Disk benchmark tools for Windows and Linux


In Linux I am using iozone, while in Windows I am using CrystalMark to measure the disk IO speeds. To compare the them, I made some benchmarks on my client machine, a rather old, Intel Core 2 Quad Q6600 with a SATA2 SSD and also a 220G HDD. I did CristalMark measurements on Windows 10 then restarted from a pendrive Ubuntu 1604 and did iozone measurements there.

For iozone, the following command was used:

iozone -s 1G -r 16M -I -i 0 -i 1 -i 2 -f path/to/storage/to/measure/iozone.tmp

The -r 16M defines the record size, so I have changed it to 512k and 4k to produce comparable results as CrystalMark. For large record sizes iozone's sequential write and read performance is relevant, but for smaller record sizes the random read/write performance is critical.

The results are here:


As we can see, the two benchmark results are similar to each other.

What is important, that the normal read and write speeds are important for large file operations (e.g. copying movies), while the small record sizes are important for operating system overall speed.

Raw disk speeds of the Ryzen computer


After deciding, how to measure the speed with iozone, I measured all disk systems speeds directly under Ubuntu 1604:


From these speeds we can see that the NVMe SSD is by far the fastest, SATA RAID provided double speed for large files, but no improvement for small files and can be clearly seen, that HDD speeds degrade quickly when we decrease the record size (that makes SSD based systems boot so fast).

What we can also see, that SATA2 reduced SSD speed, to half of the speed of the SATA3 interface, so when installing SSD in an old computer, you can gain some speed, but can not reach the speed of a new system.


Installing OpenDedup


I have used the instructions from the OpenDedup site to install Opendedup: 

After installing, when creating the volume I have put the file data to the SATA SSD RAID and put the HASH tables to the NVMe SSD. I have used ext2 file systems, because somewhere I have read, that is faster then ext4 which I use normally.

To create this volume I used the following command:

sudo mkfs.sdfs --volume-name=VirtDisk --volume-capacity=400GB --base-path=/media/SSD_RAID_Ext2/Adatok/Opendedup/VirtDisk --chunk-store-hashdb-location=/media/SSD_Fast_Ext2/Adatok/Opendedup/VirtDisk/chunkstore/hdb --dedup-db-store=/media/SSD_Fast_Ext2/Adatok/Opendedup/VirtDisk/ddb
And to mount it, the following command:
sudo mount.sdfs VirtDisk /media/VirtDiskDedup
After mounting it, I measured its raw speed, and as you can see, it was significantly slower than the SSD volume it was residing on.


Measuring speed in the VM guest


Next step was to measure the speed of the Virtual Machine guest operating system (Windows 10).
I did 3 measurements for all cases: Windows reboot time, Starting time for Microsoft Office Word and did also a CrystalMark measurement.

See the results here:


The windows reboot time was measured in 2 parts, one part to get to the login prompt, and the second part for programs starting after login.

What we can see here, that starting Word doesn't depend very much on the disk speed. Even on the HDD RAID, the difference is marginal. We can also see that the time after user login is not improving with the NVMe SSD probably the SATA SSD is already fast enough for this task.
☆ ☆ ☆ ☆ ☆
## Tasks and exercises:
- 1) Consult the text on disk benchmark tools and give short answers to these questions.
(a) Which processor did the client machine have?
(b) What does the -r 16M option define in the iozone command?
(c) Where were the HASH tables put when the OpenDedup volume was created?
- 2) Determine whether each statement below agrees with the text on disk benchmark tools. Reply yes or no to each, and quote exactly the words that decide the matter.
(a) The SATA RAID made small files twice as fast.
(b) Once mounted, the OpenDedup volume was slower than the SSD volume that held it.
(c) The starting time of Word depends heavily on the disk speed.

## Dataset excerpt:
☆ ☆ ☆ ☆ ☆
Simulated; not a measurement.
{"formula": "CaLaIrPd", "space_group": "F-43m", "property": "Bader charges", "method": {"name": "r²SCAN, with Bader's analysis of the density", "program": "our DFT code", "known_error": "In our tests on over 100 crystals, our DFT code's and VASP's mean charges of an element differed by 0.01 e in the median, and by about 0.3 e at most, in perchlorates, where our DFT code's match a calculation with all the electrons."}, "notes": ["A Bader charge is not an oxidation state: in a salt it's usually smaller, and in an alloy it also counts how the atoms share the space.", "Our own script averages the atoms' charges, and gives any maximum of the density on a bond between two like atoms of a non-metal or metalloid to those atoms.", "Electrons between the atoms, as in an electride, count as an atom's unless the density has a maximum there.", "The values leave out spin–orbit coupling."], "values": {"mean_charges_e": {"Ca": 1.32, "La": 1.43, "Ir": -1.71, "Pd": -1.04}, "mean_basin_volumes_Å3": {"Ca": 12.9, "La": 20.6, "Ir": 30.0, "Pd": 24.8}}, "structure": {"cell": {"a": 7.067}, "sites": [["Ca", "4a", 0, 0, 0], ["La", "4b", 0.5, 0.5, 0.5], ["Ir", "4c", 0.25, 0.25, 0.25], ["Pd", "4d", 0.75, 0.75, 0.75]], "relaxed_in": "r²SCAN", "starting_structure": "a calculated one from the Alexandria database"}, "ground_state": {"method": "r²SCAN", "program": "our DFT code", "energy_above_hull_meV_per_atom": 97, "magnetic_order": "none"}, "run_times": {"this_property": ["Our DFT code, r²SCAN single point with Bader charges (4 atoms, 13×13×13 k-mesh): 7 s on 4 vCPUs (AMD EPYC)."]}}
☆ ☆ ☆ ☆ ☆
## Solutions for each task:
- 1)
(a) An Intel Core 2 Quad Q6600
(b) The record size
(c) On the NVMe SSD

- 2)
(a) No: "SATA RAID provided double speed for large files, but no improvement for small files"
(b) Yes: "it was significantly slower than the SSD volume it was residing on"
(c) No: "starting Word doesn't depend very much on the disk speed"